== WORK TO COMPLETE ==
a – According to the interview about the Pakistan military, how many Sunni mercenaries did Musharraf promise Bhutto he could find to send over the LoC?
b – List every year mentioned in the interview about the Pakistan military.

== SOURCE DOCUMENT ==
--*--

How did you think of writing this book? Was it a difficult project?
Having worked in South Asia for more than a decade, for The Sunday Times and then the Guardian, we were following many of these stories individually and collectively. However, after 2004, when we watched the spectacle of AQ Khan’s confession on PTV, we thought of writing his biography, an investigative one examining what appeared to be the greatest proliferation crime of our lifetime.

The more people we interviewed, the more we became aware of how the story went far beyond the actions of one man and his fellow scientists and actually circumscribed the philosophy and deeds of the Pakistan military and its collaborators in the US.

Some critics have said Musharraf is not what he is made out to be. Do your investigations justify that claim? How?
We have stated that the military in Pakistan (and Musharraf) have continuously manipulated the Islamists. The Military and the Islamists have been welded together, militarily, electorally, financially and in some quarters, spiritually. Musharraf although not personally especially religious has espoused these policies that ultimately has led to the proliferation of terrorism in Kashmir, in Pakistan, in Afghanistan, in India and elsewhere.

He is a pragmatist who has worked with the terrorists and therefore whose proximity to them is such that, while he is in power no real results can come from the campaign against Al-Qaeda or peace in Kashmir.

In encouraging terrorist or radical groups, wasn’t he doing what several other generals in the Pakistan army and intelligence bosses have done? Why blame him?
We don’t single Musharraf out. We try and unburden the West of its misconceptions by placing him in a context of military leaders who have thought similarly. Western leaders have been seduced by an idea of a soldierly gentlemanly Musharraf, the man he writes of in his autobiography, a fictional creation on a par with Harry Flashman. We explain the evolution of the military’s idea, from Zia onwards, how defiance of the West and the rise of the Deobandis in the military changed Pakistan’s strategy and outlook.

This strategy kicked in immediately with a nuclear pact signed between Rawalpindi and Tehran in 1987 and 1988. In 1990, they switched to Iraq. The Pakistan military offered Saddam a bomb, and by 1993 the generals went back to Iran, having been turned down by a paranoid Saddam, reaching out too to North Korea. Libya followed.

Their operation too was gradually devolved away from prying eyes in Pakistan with logistics moving to Dubai, manufacturing to Malaysia and South Africa and warehousing to Sudan and other African nations off western radars.

The two perceptions about Musharraf are that he is a moderniser and also that he is two-faced. Is he both or just one?
He is neither. He is in the mould of those who preceded him, in that he continued to acquire great personal wealth, land and houses for himself, his family and his fellow officers. In 1995, Musharraf, used Islamist forces to re-ignite Kashmir, promising Bhutto he could find 10,000 Sunni mercenaries to send over the LoC, recruiting from the LeT and others. They continue to reduce the whole complex cosmology of foreign policy to one idea: revenge on India.

India has started talks with Musharraf. Going by what has appeared about your book, we in India should be worried that he may not be trustworthy?

--*--

== DATASET CONTENT ==

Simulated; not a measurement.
{"property": "adsorption energy", "adsorbate": "COS", "adsorbate_name": "carbonyl sulfide", "adsorbate_formula": "COS", "surface": "Ir(111), with a quarter layer of O in fcc hollows (2×2)", "definition": "The energy of the slab with one adsorbate, less those of the relaxed clean slab and the free adsorbate, so that a negative one means binding. It has no zero-point, thermal or spin–orbit term.", "method": "Plane-wave PAW DFT, with a dipole correction and Gaussian smearing of 0.2 eV, extrapolated to none. r²SCAN+rVV10 relaxed the slabs at a cutoff of 570 eV with a shifted 2×2 mesh, and their energies are single points with a shifted 3×3 mesh. rev-vdW-DF2 and vdW-DF2 each relaxed the lowest structure and its references again, with no search of its own (so a looser form may be lower in it) and with the slab scaled to its own lattice, at 510 eV (570 for vdW-DF2). The free adsorbate is in a box, at Γ with 0.01 eV of smearing. The DFT code's cutoffs are the middle of a smooth edge, and its single points have its search for lower electronic states. The slab's runs have no spin.", "slab": "The slab was cut from the bulk crystal, with 4 atomic layers. The lowest 2 are held at the bulk's places. Its cell has 64 Ir and 4 O, and one adsorbate on one side, which is 0.98 per nm².", "search": "The learned potential PET-MAD with D3 and another learned potential proposed poses from 208 starts and 24 further moves. DFT took a few steps in 16 trials, and went on to relax 4. The search was for the whole molecule, and didn't look for its reactions, whose products may lie much lower. Starts were put in contact, so a barrier may lie between the gas and a structure here.", "known_errors": "This sort of face wasn't checked against measurements. On others r²SCAN+rVV10 mostly bound small adsorbates too strongly, with mean errors of 23% for atoms, radicals and CO on bare metals, 31% for other molecules there and 41% on bare conducting compounds. Against the RPA on its own structures, on Cu, Ru, Mo and TiN, r²SCAN+rVV10 bound molecules more strongly by 0.42 eV on average (44%, in 38 cases), and atoms and radicals by 0.45 eV (12%, in 17). rev-vdW-DF2 did so by 21% and 13%. In 70 random cases, two searches that were at least as thorough as this one differed by over 0.05 eV in five (by up to 1.2 eV, or about 50%), and in a sixth only one of them found a minimum with the molecule whole. So a lower structure is missed in a few per cent or more. In 25 cases, 1.3 to 2 times the area moved the energy by 0.02 eV on average (1%), and 0.19 at most. On ten metallic faces two more held layers moved CO's and O's energies by 0.06 eV on average (2%), and by 0.13 at most. On bare Ir(111), in r²SCAN+rVV10, six layers bound all of 35 tested bonded adsorbates more strongly than four do, by 0.11 eV on average (for CO, 5%). This covered face wasn't tested.", "adsorption_energy_eV": {"r²SCAN+rVV10": -1.15, "rev-vdW-DF2": -0.99, "vdW-DF2": -0.34}, "agreement": "The 3 functionals agree on the sign. They span 0.81 eV, or 70% of r²SCAN+rVV10's value.", "lower_product_from_another_start": {"about": "So in r²SCAN+rVV10 the whole adsorbate is at best metastable. The barrier to this wasn't calculated and may be high, and other products may lie lower.", "binding": "It is split into CO (bonded to the surface's Ir) and S (bonded to the surface's Ir). Within the adsorbate 1 S–C bond opened.", "energy_from_the_same_zero_eV": {"r²SCAN+rVV10": -3.32, "rev-vdW-DF2": -2.95, "vdW-DF2": -2.08}}, "log10_of_the_desorption_rate_per_s": {"about": "Only an estimate, which takes the binding energy for the barrier. Its prefactor of 1e16 per second is assumed, and could be off by two or three powers of ten. Each 0.1 eV of error in the energy is about another, and r²SCAN+rVV10 mostly binds too strongly, so the true rate is probably higher, and may lie outside the range. A reaction may come first.", "150 °C": {"r²SCAN+rVV10": 2, "range_over_the_functionals": [2, 12]}, "300 °C": {"r²SCAN+rVV10": 6, "range_over_the_functionals": [6, 13]}}, "in_r²SCAN+rVV10": {"geometry": {"about": "A bond here is a distance within 0.4 Å of the sum of two covalent radii, or 0.3 Å with H.", "binding": "Its S is bonded to 1 Ir of the surface; its C is bonded to 1 Ir of the surface.", "bonds_to_the_surface": {"adsorbate S (which had bonds to 1 C) to surface Ir": {"ang": [2.29], "bond_index_ICOBI": [0.61]}, "adsorbate C (which had bonds to 1 O and 1 S) to surface Ir (which had 1 O among its neighbours)": {"ang": [2.11], "bond_index_ICOBI": [0.54]}}, "height_of_its_lowest_C_over_the_outermost_O_ang": 0.94, "its_most_changed_bonds_free_and_adsorbed_ang": {"S–C": [[1.557, 1.771]], "C–O": [[1.158, 1.186]]}, "angles_free_and_adsorbed_deg": {"at its bonded C": [[180.0], [128.9]]}, "largest_move_in_the_slab_but_for_H_ang": {"Ir": 0.16}, "shortest_distance_to_its_periodic_images_ang": 8.43}, "parts_of_the_energy_eV": {"straining_the_slab": 0.24, "straining_the_adsorbate": 2.12, "joining_the_two_in_those_shapes": -3.51}, "rVV10's_term_within_the_whole_eV": -0.38, "bader_charges_e": {"net_on_the_adsorbate's_atoms": -0.23, "at_its_closest_bonds_before_and_after": {"adsorbate S (which had bonds to 1 C)": [0.56, 0.01], "surface Ir": [-0.06, 0.03], "adsorbate C (which had bonds to 1 O and 1 S)": [0.57, 0.89], "surface Ir (which had 1 O among its neighbours)": [0.23, 0.32]}}, "dipole_of_the_free_adsorbate_debye": 0.8, "work_function_clean_and_covered_eV": [5.76, 6.06], "d_band_centre_of_the_clean_site_from_the_fermi_level_eV": {"Ir": -2.27}, "vibrations": {"about": "Harmonic and unscaled. The slab is fixed but for atoms bonded to the adsorbate (unless 6.5 or more times as heavy as their partner), so some modes are partly the slab's. The zero-point change is with all of it fixed. The adsorbed list has only modes with over 12% of their kinetic energy on the adsorbate. Modes against the surface are rough, and those under 100 cm⁻¹ aren't listed.", "free_per_cm": [2116, 891, 528, 527], "adsorbed_per_cm": [1763, 592, 493, 471, 316, 263, 166, 137, 113], "change_of_zero_point_energy_on_adsorption_eV": 0.01}, "structure": {"about": "In Å, from the slab's nearest atom, with z along the outward normal.", "cell_ang": [[10.844, 0.0, 0.0], [-5.422, 9.391, 0.0], [0.0, 0.0, 25.0]], "adsorbate": ["O -0.75 0.24 2.83", "C -0.09 0.73 1.98", "S 1.11 2.02 2.11"], "nearest_atoms_of_the_slab": ["Ir 0.00 0.00 0.00", "Ir 1.45 2.29 -0.14", "O 1.55 -0.91 1.01", "Ir -1.31 2.26 -0.17", "O -1.26 3.90 1.05", "Ir -2.59 -0.03 -0.16", "Ir 2.92 -0.04 -0.16", "Ir 0.17 4.69 -0.15", "O 4.18 3.85 1.04", "Ir 4.18 2.22 -0.16", "O -3.97 -0.85 1.07", "Ir 2.77 4.69 -0.15"]}}, "as_the_other_functionals_relaxed_it": {"rev-vdW-DF2": {"lattice_longer_by_percent": 0.6, "bond_from_its_S_to_Ir_ang": 2.3}, "vdW-DF2": {"lattice_longer_by_percent": 4.0, "bond_from_its_S_to_Ir_ang": 2.37}}, "orbital_levels_from_the_vacuum_eV": {"about": "An empty level within 1.2 eV of the vacuum is left out.", "r²SCAN+rVV10": {"free_adsorbate": {"highest_filled": -7.72, "lowest_empty": -1.66}}}, "runs_below": "They are those on the slab with its adsorbate, and any that ran out of memory. The references' had like inputs, and are left out with their warnings. The first steps were stopped after six on purpose, which the DFT code can call a failure.", "run_times": ["relaxations with a learned potential, and not DFT (71 atoms): 17 s on one shared H100.", "search for poses with the learned potential PET-MAD-S 1.6.0 and D3 (71 atoms): 630 s on 16 vCPUs (AMD EPYC).", "r²SCAN+rVV10 first steps from several poses in the DFT code, 5 runs (71 atoms): 429 to 2,089 s each on 8 vCPUs (AMD EPYC, Intel Xeon).", "r²SCAN+rVV10 relaxation, 3 runs (71 atoms): 215 to 475 s each on 8 vCPUs (Intel Xeon).", "r²SCAN+rVV10 forces at displaced structures, for vibrations, in the DFT code (71 atoms): 1,752 s on 8 vCPUs (AMD EPYC).", "r²SCAN+rVV10 single point, 2 runs (71 atoms): 687 to 872 s each on 8 vCPUs (AMD EPYC, Intel Xeon).", "rev-vdW-DF2 relaxation, 2 runs (71 atoms): 119 to 161 s each on 8 vCPUs (AMD EPYC).", "rev-vdW-DF2 single point, 2 runs (71 atoms): 73 to 217 s each on 8 vCPUs (AMD EPYC, Intel Xeon).", "vdW-DF2 relaxation, 2 runs (71 atoms): 503 to 571 s each on 8 vCPUs (Intel Xeon).", "vdW-DF2 single point, 2 runs (71 atoms): 114 to 157 s each on 8 vCPUs (Intel Xeon)."]}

--*--

== PER-TASK OUTPUTS ==
a – 10,000

b – 2004, 1987, 1988, 1990, 1993, 1995